I must be getting old - today's trek to a work 'training event' and back has left me exhausted.  Time was that two changes of train getting there and two coming back - a two hour plus journey each way - wouldn't have bothered me unduly.  But by the time I got back home this evening, I was fit to drop.  Whilst the event itself was as colossal a waste of time as I'd expected, the journey there at least took me back through parts of Bristol I hadn't seen in thirty years, or so.  Whilst a lot had changed, it was surprising how much I could still recognise from my student days - much of the journey between Bristol Parkway and Temple Meades stations is still dominated by the backs of old terraced houses, all with extensions of varying shapes and sizes.  Thankfully, quite a lot of them still retain the distinctive flat roofs I've always associated with Bristol.  In another blast from the past, two of the trains I travelled on today were Class 150 DMUs - coincidentally, the prototypes of these 'Sprinter' units were just coming into service thirty odd years ago, just as I was leaving Bristol.  Back then, they were meant to be the new cutting edge of local train travel.  Nowadays, they're the equivalent of the old first generation DMUs (which had been designed and built in the early sixties) which they eventually replaced: tired looking, noisy and rattling. On days like today, I feel much the same way.

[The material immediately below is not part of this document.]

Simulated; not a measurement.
{"formula": "CaAg2SiSe4", "space_group": "I222", "property": "point defect", "of": {"defect": "Si on Se's site"}, "method": {"name": "r²SCAN+rVV10 supercell at one k-point, searched from several starting structures in PBEsol, corrected for its size, and set against HSE06's band edges", "program": "VASP 6.6.1, with our DFT code for the band edges and the permittivity, and pydefect 0.10.1 for the correction"}, "notes": ["Charges from 0 to −2 were calculated, in a supercell of 48 atoms whose images lie 10.4 Å apart. There, at one mean-value k-point, away from Γ, VASP relaxed nine defect structures with PBEsol, and then, with r²SCAN+rVV10, the best at each charge that the defect held. A relaxation stops, often at its first step in the second functional, once it is predicted to gain under 4 meV more in the first or 8 meV in the second, and that gain is counted. One that runs out of steps may have up to 50 meV left. The size correction (after Kumagai and Oba) uses a static permittivity of 11.0 to 18.7 by axis.", "Only the nearest neighbours are listed, so longer bonds may be left out.", "The remaining notes are on the crystal's structure and ground state.", "r²SCAN+rVV10 puts Cu's and Ag's filled d levels too high, so such a compound's gap is typically 0.6 to 1.1 eV too narrow, and can close."], "caution": "Some of these results are doubtful; see the notes after them.", "structure": {"cell": {"a": 7.099, "b": 7.331, "c": 7.322}, "sites": [["Ag", "4g", 0, 0.2983, 0], ["Ca", "2b", 0.5, 0, 0], ["Si", "2c", 0, 0, 0.5], ["Se", "8k", 0.1851, 0.1773, 0.318]], "relaxed_in": "r²SCAN+rVV10", "starting_structure": "a calculated one, made by putting other elements into a structure from the Materials Project or the Crystallography Open Database and relaxing it with the learned potential PET-OMat"}, "values": {"host_band_gap_eV": 0.8, "stable_charges": [0, -1, -2], "further_charges_may_be_stable": true, "transition_levels": [{"charges": "0/-1", "above_valence_band_eV": null, "below_conduction_band_eV": null}, {"charges": "-1/-2", "above_valence_band_eV": 0.2, "below_conduction_band_eV": 0.6}], "formation_energy_with_fermi_level_at_valence_band_top_eV": {"0": null, "-1": 2.73, "-2": 2.94}, "formation_energy_with_fermi_level_in_mid_gap_eV": 2.13, "growth_for_these_energies": {"favours_the_defect": "most", "chemical_potentials_from_elements_at_0_K_eV": {"Si": -0.54, "Se": -0.48}, "in_equilibrium_with": ["the phases into which the crystal would decompose, in its place", "elemental Ag", "solid SiSe₂ (structure by analogy)", "solid Ag₈SiSe₆ from Alexandria"]}, "opposite_growth": {"chemical_potentials_from_elements_at_0_K_eV": {"Si": -1.49, "Se": -0.01}, "in_equilibrium_with": ["the phases into which the crystal would decompose, in its place", "solid SiSe₂ (structure by analogy)", "solid Ag₈SiSe₆ from Alexandria", "solid AgSe₂ (structure by analogy)"], "adds_to_formation_energy_eV": 1.41}, "unpaired_electrons": {"-1": 1, "-2": 0}, "capture_of_a_carrier": {"charge_before": -1, "captures": "electron", "zero_phonon_line_eV": 0.6, "relaxation_energy_eV": 0.4, "mean_phonon_energy_meV": 19, "huang_rhys_factor": null, "classical_barrier_to_nonradiative_capture_eV": 0.02, "emission_peak_if_radiative_eV": null, "emission_width_at_300_K_eV": null}}, "ground_state": {"method": "r²SCAN+rVV10", "program": "our DFT code", "energy_above_hull_meV_per_atom": 42, "magnetic_order": "none"}, "notes_on_the_results": {"notes": ["Aligned by the mean electrostatic potential, HSE06's valence-band top lies 0.30 eV below r²SCAN+rVV10's, and its conduction-band bottom 0.18 eV above r²SCAN+rVV10's, whose gap is 0.32 eV with the supercell's settings. Unless it is said below, a deep level stays put while those edges move, so its depth changes by that edge's shift.", "The level (0/−1) isn't given: a further hole may well be held like the one before it, but this method can't show how deeply. It isn't known whether the defect can turn positive.", "At a charge of −2, it has 1 Si at 2.29 Å, 3 Ag at 2.45 to 2.61 Å and 2 Ca at 3.03 to 3.19 Å, where Se had 1 Si at 2.28 Å, 2 Ag at 2.61 to 2.82 Å and 1 Ca at 3.02 Å, and one Ag atom has moved 1.2 Å towards the defect's site. At a charge of −1, with one unpaired electron and 44% of the atoms' spin on one Si and one Ag, it has 1 Si at 2.30 Å, 3 Ag at 2.44 to 2.56 Å and 2 Ca at 3.19 to 3.26 Å, where Se had 1 Si at 2.28 Å, 2 Ag at 2.61 to 2.82 Å and 1 Ca at 3.02 Å, and lies 0.3 Å off the site, and one Ag atom has moved 1.1 Å towards the defect's site.", "At a charge of 0 it or the atoms near it can rearrange, but the best such structure that was found misses being stable by 0.20 eV where it comes nearest: it has 1 Si at 2.31 Å, 3 Ag at 2.42 to 2.51 Å and 1 Ca at 3.32 Å, where Se had 1 Si at 2.28 Å, 2 Ag at 2.61 to 2.82 Å and 1 Ca at 3.02 Å, and lies 0.4 Å off the site, and 2 Ag atoms have moved 1.1 to 1.3 Å towards the defect's site.", "These energies put the crystal 42 meV per atom above its competing phases of other formulas, so it is taken as level with them, which narrows the chemical potentials' range or fixes them.", "At a charge of −1 the defect can capture an electron from the conduction-band bottom, which frees 0.60 eV. The atoms then move, by 9.6 amu^½ Å in mass-weighted distance, and give 0.40 eV to phonons, so the emission peaks at 0.20 eV. Of that relaxation, 0.12 eV is the correction for the cell's size, mostly for the ions' polarisation beyond it. The motion and its forces are only those within the cell. By the forces that set off that motion, the phonons' mean energy is 19 meV, and so the Huang–Rhys factor is 21. That makes the band 0.21 eV wide at half its height in the cold, and 0.35 eV at 300 K. The two states' parabolas cross 0.02 eV up, which is the classical barrier to capture without light. Any error in HSE06's gap passes into these energies. Stiff modes rule the phonons' mean energy, and far softer ones the atoms' motion, so that Huang–Rhys factor can't be trusted. By these energies so much of what the capture frees goes to phonons that it would hardly give light, so its peak and width are only for information. In our tests in GaN, this method's emission peaks were 0.15 to 0.9 eV too low.", "These further numbers aren't settled. By r²SCAN+rVV10's own states, at 0, −1 and −2, (0/−1) lies 0.18 eV inside the valence band.", "These numbers aren't settled, and are only for information. With the Fermi level at the valence-band top, the formation energy came out at 2.71 eV or less at a charge of 0. A bound isn't a run's energy, but that of the next charge with a weakly bound carrier added."], "on_the_method": {"known_error": "This sort of defect wasn't checked systematically, but donors' levels deeper than 0.1 eV were 0.4 eV from measured ones on average, and anion vacancies' 0.6 eV; formation energies were 0.5 eV off for Schottky and Frenkel pairs, nearly all in halides, and a like calculation of neutral oxygen vacancies was 0.8 eV off."}}, "run_times": {"this_property": ["Our DFT code, r²SCAN single point, 2 runs (8 atoms): 9 s (4×4×4 k-mesh) and 13 s (192 k-points) on 4 vCPUs (AMD EPYC).", "Our DFT code, r²SCAN single point with band energies, 2 runs (8 atoms, 108 k-points): 13 s (bands at 8 k-points) and 32 s (bands at 102 k-points) on 4 vCPUs (AMD EPYC).", "Our DFT code, HSE06 single point, 2 runs (8 atoms, 96 k-points): 8.1 to 8.9 min each on 16 vCPUs.", "Our DFT code, r²SCAN single point with band energies (8 atoms, 108 k-points, bands at 4 k-points): 13 s on 4 vCPUs (AMD EPYC).", "Our DFT code, r²SCAN DFPT Γ-point phonons, permittivity and Born charges with their ground state (8 atoms, 108 k-points, 500-point k-mesh for the density and further k-points of its own for the field's response): 3.3 min on 4 vCPUs (AMD EPYC 9R45).", "pydefect, finite-size charge corrections, 10 runs: 2 s each on 4 vCPUs, summing to 20 s.", "Its runs, timed or not, include those on the perfect crystal, and any on an element, but not those behind its hull of competing phases."]}}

Frustratingly, despite spending most of the day on the outskirts of Weston Super Mare, I never got to see the sea - the venue was just too far inland.  It was also pretty dull - the usual tangle of roads, roundabouts and business parks which seem to make up modern towns.  The most interesting thing I saw there was the local branch of Lidl, which was proudly proclaiming the fact that they were the first UK employer to implement the 'living wage', (the real living wage, that is, not the rebranded minimum wage that the Tories are trying to pass off as a 'living wage').  To get back to the event itself, it never ceases to amaze me that in the public sector, where we've had a pay freeze for over five years and suffer constant staff cuts in the name of saving money, management still seem to think that dragging people hundreds of miles for a regional 'event' like this, with all the travelling expenses it incurs (some attendees had to travel up the day before and make an overnight hotel stay at the department's expense), is a good idea.  Personally, I can't see how the loss of a work day and all those expenses can be justified (particularly in the present financial climate) for something that lasted barely five hours and included nothing that couldn't have been delivered via email!  But I guess that's why I'm not a manager.  Roll on the day (in approximately eighteen months) when my mortgage is finally paid off and I have the realistic option of walking away from all this nonsense.